The Corrosion Behavior of Multiphase Ceramic Protective Coatings on China Low Activation Martensitic Steel Surface in Flowing Liquid Lead-Bismuth Eutectic

Abstract

China low activation martensitic (CLAM) steel is the preferred candidate structural material for the Chinese international thermonuclear experimental reactor test blanket module (ITER TBM). Surface coating technology is often adopted to alter or improve the performance of materials. In CLAM steel, surface treatment plays a key role in rendering them appropriate for application in accelerator driven sub-critical system (ADS). Here, the authors prepare multiphase ceramic coatings on CLAM steel via laser in-situ reaction technology. The prepared multiphase ceramic coatings exhibit optimal corrosion resistance.

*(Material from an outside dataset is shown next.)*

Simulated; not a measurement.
{"formula": "BaMg9In2", "space_group": "I4_1/amd", "property": "electric field gradients and quadrupole couplings", "method": {"name": "r²SCAN", "program": "dft", "known_error": "In our tests on 74 crystals, 83 quadrupole couplings of various elements lay typically 10% from the measured ones, and within 25% four times in five, though small ones can be far off."}, "notes": ["The gradients are for atoms at rest. Vzz is the tensor's principal value of largest size. A coupling is the size of eQVzz/h, for the isotope's tabulated quadrupole moment Q (Stone, IAEA, INDC(NDS)-0833, 2021). A site's number counts its element's sites in the structure's order.", "Spin–orbit coupling is left out, which can move the gradients at and beside In. In our tests it moved some heavy elements' by next to nothing, and Bi's in Bi₂Se₃ by over half."], "caution": "Some of these results are doubtful; see the notes after them.", "structure": {"origin_choice": 2, "cell": {"a": 12.331, "c": 8.017}, "sites": [["Ba", "4a", 0, 0.75, 0.125], ["Mg", "4b", 0, 0.25, 0.375], ["Mg", "32i", 0.1237, 0.0464, 0.1826], ["In", "8d", 0, 0, 0.5]], "relaxed_in": "r²SCAN", "starting_structure": "a calculated one from the Alexandria database"}, "values": {"sites": {"Ba": {"Vzz_1e21_V_per_m2": -1.73, "asymmetry": 0.0, "isotope": "137Ba", "quadrupole_coupling_size_MHz": 9.88, "highest_NQR_line_MHz": 4.94}, "Mg1": {"Vzz_1e21_V_per_m2": -0.08, "asymmetry": 0.0, "isotope": "25Mg", "quadrupole_coupling_size_MHz": 0.386, "highest_NQR_line_MHz": 0.116}, "Mg2": {"Vzz_1e21_V_per_m2": -0.51, "asymmetry": 0.22, "isotope": "25Mg", "quadrupole_coupling_size_MHz": 2.47, "highest_NQR_line_MHz": 0.733}, "In": {"Vzz_1e21_V_per_m2": -5.08, "asymmetry": 0.48, "Vzz_axis": "at right angles to c", "isotope": "115In", "quadrupole_coupling_size_MHz": 94.8, "highest_NQR_line_MHz": 15.5}}}, "ground_state": {"method": "r²SCAN", "program": "dft", "energy_above_hull_meV_per_atom": 12, "magnetic_order": "none"}, "notes_on_the_results": {"notes": ["By Löwdin's projections, In's p orbital along the axis of Vzz holds 1.34 electrons, and the two across it 1.25 each on average. These counts move charge from anions to cations, so they compare only between sites with like neighbours, and to about 0.03 electron. In our tests an imbalance of under 0.2 electron followed the gradient poorly.", "At Ba, Mg1 and Mg2, a coarser mesh of k-points may change the gradient by up to a quarter, or by 0.04 × 10²¹ V/m² where it is small."]}, "run_times": {"this_property": ["r²SCAN single point with electric field gradients, 2 runs (24 atoms): 13 s (160 k-points) and 21 s (320 k-points) on 16 vCPUs (AMD EPYC).", "r²SCAN single point (24 atoms, 160 k-points): 19 s on 16 vCPUs (AMD EPYC).", "Together these used 14 vCPU-minutes."]}}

The liquid lead-bismuth eutectic (LEB) corrosion resistance can be attributed to inferior wettability of interface between the LEB and multiphase ceramic coatings, faint shear force produced by LEB, and stable chemical and physical property of the coatings. Moreover, the irradiated specimens also display excellent corrosion resistance against helium ions irradiation. The CLAM steel is found to suffer significant corrosion in the flowing LEB. Such multiphase ceramic coatings as a protective layer on the ADS candidate structural materials CLAM steel surface exhibit the strongest LEB corrosion resistance, which can be applied to handle nuclear waste under extreme conditions.